Lucid to the end, PG Latécoère left instructions to ensure his work's continuity. Three months before his death, he told Beppo de Massimi:

"I am having seaplanes of 120 and 200 tonnes studied, derived from the 631 (75 tonnes).... You see, we must not lose the lead we have over foreign countries…"

On 10 August 1943, PG Latécoère's relentless illness proved fatal. His funeral was grandiose in its simplicity. The highest authorities in French aeronautics travelled from Paris, and all the Toulouse notables were present. The coffin was carried by a delegation of workers from his factory. It was an unexpected, respectful and moving tribute.

"My Dear Boss.

You didn't like speeches and you shunned honours. However, your colleagues thought that you couldn't leave without a word of farewell.

Told by one of them, they thought you would accept it better.

Your work is immense. All of it bears the mark of your genius, the stamp of your character.

To always see further if it's a line, always bigger if it's an aircraft, that's you!

Never being satisfied with the present and always looking to the future and to progress, that's you!

You made this incredible route to Morocco and Africa a reality at the time!

Creating this transcontinental link to South America a little later, which will astonish everyone: that's still you!

You were the first to provide the equipment for the North Transatlantic link in its logical form, non-stop and by seaplane: you again!

And this well-directed technique that puts France in the vanguard in terms of air tonnage: it's you!

From all this come records, raids, prestigious routes, applauded films glorifying the aerial epic, honours that you leave to others. But behind it all : You are there!

In this tough pioneering job, you'll inevitably break down and suffer some painful blows. Who, despite their temperament, remains surprisingly calm, finds the solution that makes sense, pushes everyone around, is never satisfied with deadlines... but also gets things back on track? That's you.

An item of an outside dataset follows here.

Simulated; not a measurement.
{"series": "elimination from an adsorbed fragment, as the face changes (reaction: GeH₃* → GeH* + H₂(g); crystal: Si; cover of the other sites: H; site's atoms: Ge and Ge)", "what_changes": "the face", "about": "These values are gathered from the members' own records, and the series may have further members that aren't given here. A pair of members is compared in the methods that have both. The methods disagree on it if two put it in opposite orders, each by more than any stated margin, and it's otherwise too close to tell if one is within that margin. Signs are counted likewise. A percentage is null where the mean size is within the margin. Agreement between methods doesn't show that they're right.", "quantities": [{"quantity": "the largest rise on the whole way from the reactants to the products, any desorption included, in eV", "methods_and_checks": ["Plane-wave PAW DFT on slabs in the DFT code, with no zero-point terms. A learned potential proposed the structures, r²SCAN+rVV10 converged them, and any other method is a single point on those. This sort of step hasn't been checked against measurements. Where 19 of our saddles' energies from the gas were set against experiments, mostly for small molecules on silicon and metals, r²SCAN+rVV10 was off by 0.38 eV on average (76% of their mean size), and too low in 18. On the same structures the error was 0.30 eV (59%) in rev-vdW-DF2, 0.28 eV (56%) in RPBE. RPBE has no dispersion term, so can put a state that dispersion binds, as it does a large adsorbed molecule, far too high. The methods' agreement is therefore also counted without it. A value “on a cluster” is a hybrid's on the slab, corrected to the named method on a cluster that is cut from it, and so isn't independent of that hybrid's."], "members": [{"member": "(001)-2×1, at the two atoms of one dimer (Ge–GeH₃ and Ge–H)", "note": "Its own record lists a doubt.", "r²SCAN+rVV10": 1.84, "CCSD(T) on a cluster": 2.0, "HSE06-D3(BJ)": 1.92, "rev-vdW-DF2": 1.7, "RPBE": 1.81, "ωB97M-V": 2.01}, {"member": "(110), at two bonded surface atoms (Ge–GeH₃ and Ge–H)", "note": "Its own record lists a doubt.", "r²SCAN+rVV10": 1.75, "CCSD(T) on a cluster": 1.93, "HSE06-D3(BJ)": 1.79, "rev-vdW-DF2": 1.56, "RPBE": 1.61, "ωB97M-V": 1.89}], "agreement": {"margin": 0.03, "all methods but CCSD(T) on a cluster and RPBE": {"on_each_member's_sign": {"agree": 2, "disagree": 0}, "on_each_pair's_order": {"agree": 1, "disagree": 0}}, "all methods": {"on_each_member's_sign": {"agree": 2, "disagree": 0}, "on_each_pair's_order": {"agree": 1, "disagree": 0}}, "HSE06-D3(BJ) against r²SCAN+rVV10": {"on_each_member's_sign": {"agree": 2, "disagree": 0}, "on_each_pair's_order": {"agree": 1, "disagree": 0}, "mean_difference": 0.06, "mean_absolute_difference_as_percent_of_the_mean_size": 3.3, "mean_absolute_difference_in_changes_between_members_as_percent_of_their_mean_size": 44.4}, "rev-vdW-DF2 against r²SCAN+rVV10": {"on_each_member's_sign": {"agree": 2, "disagree": 0}, "on_each_pair's_order": {"agree": 1, "disagree": 0}, "mean_difference": -0.165, "mean_absolute_difference_as_percent_of_the_mean_size": 9.2, "mean_absolute_difference_in_changes_between_members_as_percent_of_their_mean_size": 55.6}, "ωB97M-V against r²SCAN+rVV10": {"on_each_member's_sign": {"agree": 2, "disagree": 0}, "on_each_pair's_order": {"agree": 1, "disagree": 0}, "mean_difference": 0.155, "mean_absolute_difference_as_percent_of_the_mean_size": 8.6, "mean_absolute_difference_in_changes_between_members_as_percent_of_their_mean_size": 33.3}, "CCSD(T) on a cluster against r²SCAN+rVV10": {"on_each_member's_sign": {"agree": 2, "disagree": 0}, "on_each_pair's_order": {"agree": 1, "disagree": 0}, "mean_difference": 0.17, "mean_absolute_difference_as_percent_of_the_mean_size": 9.5, "mean_absolute_difference_in_changes_between_members_as_percent_of_their_mean_size": 22.2}, "RPBE against r²SCAN+rVV10": {"on_each_member's_sign": {"agree": 2, "disagree": 0}, "on_each_pair's_order": {"agree": 1, "disagree": 0}, "mean_difference": -0.085, "mean_absolute_difference_as_percent_of_the_mean_size": 4.7, "mean_absolute_difference_in_changes_between_members_as_percent_of_their_mean_size": 122.2}}}, {"quantity": "the reaction energy, in eV", "methods_and_checks": ["Plane-wave PAW DFT on slabs in the DFT code, with no zero-point terms. A learned potential proposed the structures, r²SCAN+rVV10 converged them, and any other method is a single point on those. This sort of step hasn't been checked against measurements. Where 19 of our saddles' energies from the gas were set against experiments, mostly for small molecules on silicon and metals, r²SCAN+rVV10 was off by 0.38 eV on average (76% of their mean size), and too low in 18. On the same structures the error was 0.30 eV (59%) in rev-vdW-DF2, 0.28 eV (56%) in RPBE. RPBE has no dispersion term, so can put a state that dispersion binds, as it does a large adsorbed molecule, far too high. The methods' agreement is therefore also counted without it. A value “on a cluster” is a hybrid's on the slab, corrected to the named method on a cluster that is cut from it, and so isn't independent of that hybrid's."], "members": [{"member": "(001)-2×1, at the two atoms of one dimer (Ge–GeH₃ and Ge–H)", "note": "Its own record lists a doubt.", "r²SCAN+rVV10": 1.41, "CCSD(T) on a cluster": 1.44, "HSE06-D3(BJ)": 1.37, "rev-vdW-DF2": 1.1, "RPBE": 1.26, "ωB97M-V": 1.44}, {"member": "(110), at two bonded surface atoms (Ge–GeH₃ and Ge–H)", "note": "Its own record lists a doubt.", "r²SCAN+rVV10": 1.56, "CCSD(T) on a cluster": 1.58, "HSE06-D3(BJ)": 1.56, "rev-vdW-DF2": 1.22, "RPBE": 1.12, "ωB97M-V": 1.59}], "agreement": {"margin": 0.03, "all methods but CCSD(T) on a cluster and RPBE": {"on_each_member's_sign": {"agree": 2, "disagree": 0}, "on_each_pair's_order": {"agree": 1, "disagree": 0}}, "all methods": {"on_each_member's_sign": {"agree": 2, "disagree": 0}, "on_each_pair's_order": {"agree": 0, "disagree": 1}}, "HSE06-D3(BJ) against r²SCAN+rVV10": {"on_each_member's_sign": {"agree": 2, "disagree": 0}, "on_each_pair's_order": {"agree": 1, "disagree": 0}, "mean_difference": -0.02, "mean_absolute_difference_as_percent_of_the_mean_size": 1.3, "mean_absolute_difference_in_changes_between_members_as_percent_of_their_mean_size": 26.7}, "rev-vdW-DF2 against r²SCAN+rVV10": {"on_each_member's_sign": {"agree": 2, "disagree": 0}, "on_each_pair's_order": {"agree": 1, "disagree": 0}, "mean_difference": -0.325, "mean_absolute_difference_as_percent_of_the_mean_size": 21.9, "mean_absolute_difference_in_changes_between_members_as_percent_of_their_mean_size": 20.0}, "ωB97M-V against r²SCAN+rVV10": {"on_each_member's_sign": {"agree": 2, "disagree": 0}, "on_each_pair's_order": {"agree": 1, "disagree": 0}, "mean_difference": 0.03, "mean_absolute_difference_as_percent_of_the_mean_size": 2.0, "mean_absolute_difference_in_changes_between_members_as_percent_of_their_mean_size": 0.0}, "CCSD(T) on a cluster against r²SCAN+rVV10": {"on_each_member's_sign": {"agree": 2, "disagree": 0}, "on_each_pair's_order": {"agree": 1, "disagree": 0}, "mean_difference": 0.025, "mean_absolute_difference_as_percent_of_the_mean_size": 1.7, "mean_absolute_difference_in_changes_between_members_as_percent_of_their_mean_size": 6.7}, "RPBE against r²SCAN+rVV10": {"on_each_member's_sign": {"agree": 2, "disagree": 0}, "on_each_pair's_order": {"agree": 0, "disagree": 1}, "mean_difference": -0.295, "mean_absolute_difference_as_percent_of_the_mean_size": 19.9, "mean_absolute_difference_in_changes_between_members_as_percent_of_their_mean_size": 193.3}}}]}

Despite the difficulties of such a job, who, when so many others fail, reveals remarkable qualities as an administrator, keeping a company healthy and stable, with its credit still intact, and never experiencing hideous unemployment? That's you.

Apart from these preoccupations, what an example your life was too: not one excess,... just one passion, but of quality: your precious books and your erudition... And yet, at less than sixty years of age, you have disappeared! What an injustice! Because of your secluded life, it has often been overlooked that in this energetic man there vibrated a very human, very good and very charitable heart.

Oh yes! For those who had the privilege of knowing you well, what a great man you were! What a loss you are for the Air Force and for our country!

Dear Boss, we just had to say it!

We had to take an oath here to respect your memory, your thoughts, to continue your work, with passion, and to express the immense sorrow of all of us! Farewell!"